28 January 2019

Carlos Ghosn is gone - who will drive the Alliance now?

Carlos Ghosn held down two CEO positions and built the world's biggest carmaking alliance but now it looks like there is no way back for him - he is languishing in a Tokyo jail cell and the machinations of power continue at Nissan and Renault.

Ghosn has now been replaced as CEO of Renault, after having been fired by both Nissan and Mitsubishi.

Ghosn often said that while he could do the two jobs, as CEO of Renault and of Nissan, he would have looked for at least two people to replace him. And this was before Mitsubishi joined the Alliance.

And what an organisation it is - nearly half a million people work in the triumvirate of carmakers, making more than 10 million vehicles a year. It is almost impossible to work out the number of supplier employees connected with the Alliance but almost every vendor on the planet has a stake in the organisation, at the first tier or all the way down to tier X.

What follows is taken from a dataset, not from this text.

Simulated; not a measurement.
{"series": "On bare monoclinic ZrO₂(-111), one Zr atom takes 1 of an anionic ligand", "what_changes": "the ligand", "about": "These values are gathered from the members' own records, and the series may have further members that aren't given here. A pair of members is compared in the methods that have both. The methods disagree on it if two put it in opposite orders, each by more than any stated margin, and it's otherwise too close to tell if one is within that margin. Signs are counted likewise. A percentage is null where the mean size is within the margin. Agreement between methods doesn't show that they're right.", "quantities": [{"quantity": "the energy to take up the last ligand from its acid, in eV", "methods_and_checks": ["A model of a step in thermal atomic layer etching. Materials and reagents are varied systematically, so this pair needn't be a known or workable etch. Each value is the energy of its equation's right side less the left, so a large positive one is a very unfavourable step. What isn't in square brackets is a gas. Each gas is the one written molecule, though some would condense or form dimers, as those of Al and Ga do strongly. Plane-wave PAW DFT, with no zero-point terms. Learned potentials proposed the structures, r²SCAN+rVV10 converged them, and any other method is a single point on those. RPBE has no dispersion term, so can put a state that dispersion binds, as it does a large adsorbed molecule, far too high. This sort missed our check against whether acetylacetone etches oxide powders continuously, a little or not at all, which tests only an order. Over 9 cases, the energy of an atom's whole removal from one flat face in r²SCAN+rVV10 put 7 of 20 like pairs (35%) in the measured order, where the mark was 75% and chance gives 50%. So these energies alone don't tell which oxides an acid etches. No other acid was tested. Split afterwards, 4 of 6 pairs of one valence were right, but only 3 of the other 14. The likely reason is that these energies lack the entropy of the gas that is used up, and so favour a metal that takes more ligands. With two or more ligands on the atom, one search alone can miss a far lower form. On matching slabs of Hf and Zr compounds, its summed uptakes agreed within about 0.2 eV for one ligand, but with more they differed by 0.6 to 1.5 eV in 10 of 38 pairs. With a deeper search on both, 10 of 64 pairs still differed by 0.5 to 3.0 eV."], "members": [{"member": "CF₃COO", "note": "[surface] + CF₃COOH → [Zr with 1 CF₃COO, 1 H].", "r²SCAN+rVV10": -2.89, "HSE06-D3(BJ)": -2.85, "rev-vdW-DF2": -2.54, "RPBE": -1.55, "ωB97M-V": -3.01}, {"member": "CH₃COO", "note": "[surface] + CH₃COOH → [Zr with 1 CH₃COO, 1 H].", "r²SCAN+rVV10": -2.8, "HSE06-D3(BJ)": -2.75, "rev-vdW-DF2": -2.45, "RPBE": -1.44, "ωB97M-V": -2.92}, {"member": "HCOO", "note": "[surface] + HCOOH → [Zr with 1 HCOO, 1 H].", "r²SCAN+rVV10": -2.76, "HSE06-D3(BJ)": -2.69, "rev-vdW-DF2": -2.41, "RPBE": -1.47, "ωB97M-V": -2.87}, {"member": "Me₂amd", "note": "[surface] + H(Me₂amd) → [Zr with 1 Me₂amd, 1 H]. Me₂amd is N,N'-dimethylacetamidinate.", "r²SCAN+rVV10": -2.08, "HSE06-D3(BJ)": -2.11, "rev-vdW-DF2": -1.75, "RPBE": -0.23, "ωB97M-V": -2.23}, {"member": "OCH₃", "note": "[surface] + CH₃OH → [Zr with 1 OCH₃, 1 H]. With 1 OCH₃, a ligand is mainly bonded to a neighbouring Zr atom.", "r²SCAN+rVV10": -1.76, "HSE06-D3(BJ)": -1.63, "rev-vdW-DF2": -1.53, "RPBE": -0.62, "ωB97M-V": -1.84}, {"member": "OiPr", "note": "[surface] + iPrOH → [Zr with 1 OiPr, 1 H]. With 1 OiPr, a ligand is mainly bonded to a neighbouring Zr atom. OiPr is isopropoxide.", "r²SCAN+rVV10": -1.89, "HSE06-D3(BJ)": -1.84, "rev-vdW-DF2": -1.62, "RPBE": -0.41, "ωB97M-V": -2.02}, {"member": "acac", "note": "[surface] + Hacac → [Zr with 1 acac, 1 H]. acac is acetylacetonate.", "r²SCAN+rVV10": -2.66, "HSE06-D3(BJ)": -2.64, "rev-vdW-DF2": -2.25, "RPBE": -0.78, "ωB97M-V": -2.87}, {"member": "acnac", "note": "[surface] + Hacnac → [Zr with 1 acnac, 1 H]. acnac is 4-iminopent-2-en-2-olate.", "r²SCAN+rVV10": -2.37, "HSE06-D3(BJ)": -2.46, "rev-vdW-DF2": -1.97, "RPBE": -0.4, "ωB97M-V": -2.55}, {"member": "dmae", "note": "[surface] + Hdmae → [Zr with 1 dmae, 1 H]. dmae is 2-dimethylaminoethoxide.", "r²SCAN+rVV10": -2.69, "HSE06-D3(BJ)": -2.58, "rev-vdW-DF2": -2.34, "RPBE": -0.67, "ωB97M-V": -2.86}, {"member": "hfac", "note": "[surface] + Hhfac → [Zr with 1 hfac, 1 H]. hfac is hexafluoroacetylacetonate.", "r²SCAN+rVV10": -3.04, "HSE06-D3(BJ)": -2.89, "rev-vdW-DF2": -2.51, "RPBE": -0.78, "ωB97M-V": -3.2}, {"member": "tfac", "note": "[surface] + Htfac → [Zr with 1 tfac, 1 H]. tfac is trifluoroacetylacetonate.", "r²SCAN+rVV10": -2.8, "HSE06-D3(BJ)": -2.75, "rev-vdW-DF2": -2.34, "RPBE": -0.86, "ωB97M-V": -2.99}], "agreement": {"margin": 0.03, "all methods but RPBE": {"on_each_member's_sign": {"agree": 11, "disagree": 0}, "on_each_pair's_order": {"agree": 47, "disagree": 3, "too_close_to_tell": 5}}, "all methods": {"on_each_member's_sign": {"agree": 11, "disagree": 0}, "on_each_pair's_order": {"agree": 37, "disagree": 11, "too_close_to_tell": 7}}, "HSE06-D3(BJ) against r²SCAN+rVV10": {"on_each_member's_sign": {"agree": 11, "disagree": 0}, "on_each_pair's_order": {"agree": 53, "disagree": 0, "too_close_to_tell": 2}, "mean_difference": 0.05, "mean_absolute_difference_as_percent_of_the_mean_size": 2.8, "mean_absolute_difference_in_changes_between_members_as_percent_of_their_mean_size": 16.1}, "rev-vdW-DF2 against r²SCAN+rVV10": {"on_each_member's_sign": {"agree": 11, "disagree": 0}, "on_each_pair's_order": {"agree": 50, "disagree": 1, "too_close_to_tell": 4}, "mean_difference": 0.366, "mean_absolute_difference_as_percent_of_the_mean_size": 14.5, "mean_absolute_difference_in_changes_between_members_as_percent_of_their_mean_size": 19.2}, "ωB97M-V against r²SCAN+rVV10": {"on_each_member's_sign": {"agree": 11, "disagree": 0}, "on_each_pair's_order": {"agree": 50, "disagree": 0, "too_close_to_tell": 5}, "mean_difference": -0.147, "mean_absolute_difference_as_percent_of_the_mean_size": 5.8, "mean_absolute_difference_in_changes_between_members_as_percent_of_their_mean_size": 9.5}, "RPBE against r²SCAN+rVV10": {"on_each_member's_sign": {"agree": 11, "disagree": 0}, "on_each_pair's_order": {"agree": 41, "disagree": 9, "too_close_to_tell": 5}, "mean_difference": 1.68, "mean_absolute_difference_as_percent_of_the_mean_size": 66.8, "mean_absolute_difference_in_changes_between_members_as_percent_of_their_mean_size": 88.5}}}]}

Last week Renault unveiled its new leadership team, appointing chief operating officer Thierry Bolloré as CEO, and outgoing Michelin head Jean-Dominique Senard as chairman. Both of these men have the blessing of various unions and Renault has been quoted as saying that Senard would be the main point of contact for its Japanese partners for any discussion on the alliance's organization and evolution. ‘He will propose to the board of directors any new alliance agreement that he considers useful for Renault's future,’ it said.

And there is the key - just as the UK must renegotiate dozens of trade agreements just to maintain its status quo as a manufacturing and trading nation, so it seems that Renault will have to reorganise its global strategy.

Hiroto Saikawa, who took over from Ghosn as Nissan CEO last year but is now stepping aside, said that while it was too soon to ‘discuss a reformation of the alliance, we should be working now to improve things day to day for the company and maintain the status quo,’ and that ‘Dissolving it [the Alliance] would be difficult’.

One might assume that Renault might come out of any split as the stronger party, considering that the French carmaker, under Ghosn’s brilliant leadership, effectively saved Nissan, introducing exciting new models and advanced technology. But sadly it might turn out the other way round; Nissan and Mitsubishi are further advanced in EVs, hybrids and connected and autonomous vehicles.

This is no accident; Ghosn knew that the Japanese members of the Alliance were the best companies to spearhead new mobility solutions, and that the traditionally conservative French arm of the group was where quality and innovation in design would reap the most benefits hence the premium quality interior in the new Clio, for example.

Carlos Ghosn had a really long term vision of the Alliance’s future. I for one doubt that the multi-leadership that must follow will have that breadth and depth of knowledge, experience and the sheer ‘car sense’ to hold the companies together and make the daring and imaginative choices that Ghosn made in creating the greatest automotive organisation the world has seen.